SUPPLIED TEXT:

******

Magnetic-inductive flow meters

Magnetic-inductive flow meters for accurate conductive liquids measurement

WIKA magnetic-inductive flow meters provide precise measurements of conductive liquids offering many important advantages compared to other technologies, such as exceptional long-term stability, maximum process reliability, no pressure drop and zero maintenance. WIKA magnetic-inductive sensors are available in different versions in terms of body and lining materials, pipe connections and applications (from economical solution for irrigation up to highly accurate custody transfer as per MID MI-001, OIML R49). They can be coupled to WIKA digital signal converters, supplied in compact and separated configurations, able to deliver accurate flow measurement and manage communication with the external control systems, even in absence of power supply. With no moving or intrusive parts these WIKA instruments ensure fast response time and ease of installation.

How do magnetic-inductive flow meters work?

******

TASK DIRECTIONS:
According to the text on magnetic-inductive flow meters, in which two configurations are the WIKA digital signal converters supplied?

******

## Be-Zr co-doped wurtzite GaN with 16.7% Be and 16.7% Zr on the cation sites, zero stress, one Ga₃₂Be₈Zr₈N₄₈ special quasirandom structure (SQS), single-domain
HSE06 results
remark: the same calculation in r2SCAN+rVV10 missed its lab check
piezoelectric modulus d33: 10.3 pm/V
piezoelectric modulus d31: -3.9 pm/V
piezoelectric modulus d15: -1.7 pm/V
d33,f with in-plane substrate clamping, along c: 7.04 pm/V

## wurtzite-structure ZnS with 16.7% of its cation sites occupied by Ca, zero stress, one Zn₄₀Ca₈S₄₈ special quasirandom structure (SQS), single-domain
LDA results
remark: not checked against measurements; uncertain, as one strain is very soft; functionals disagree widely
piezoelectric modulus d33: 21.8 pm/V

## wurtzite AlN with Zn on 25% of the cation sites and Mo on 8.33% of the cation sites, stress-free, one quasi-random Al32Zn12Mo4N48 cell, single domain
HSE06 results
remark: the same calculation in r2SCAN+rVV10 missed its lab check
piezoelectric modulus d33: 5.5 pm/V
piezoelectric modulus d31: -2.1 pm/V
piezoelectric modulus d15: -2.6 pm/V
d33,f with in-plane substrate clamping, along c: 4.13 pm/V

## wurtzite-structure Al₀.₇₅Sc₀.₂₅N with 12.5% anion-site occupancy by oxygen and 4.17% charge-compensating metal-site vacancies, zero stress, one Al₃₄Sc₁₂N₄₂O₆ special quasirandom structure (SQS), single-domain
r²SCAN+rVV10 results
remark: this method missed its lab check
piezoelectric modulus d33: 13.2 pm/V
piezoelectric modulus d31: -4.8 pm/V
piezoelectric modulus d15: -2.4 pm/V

******

TASK ANSWER:
Compact and separated configurations.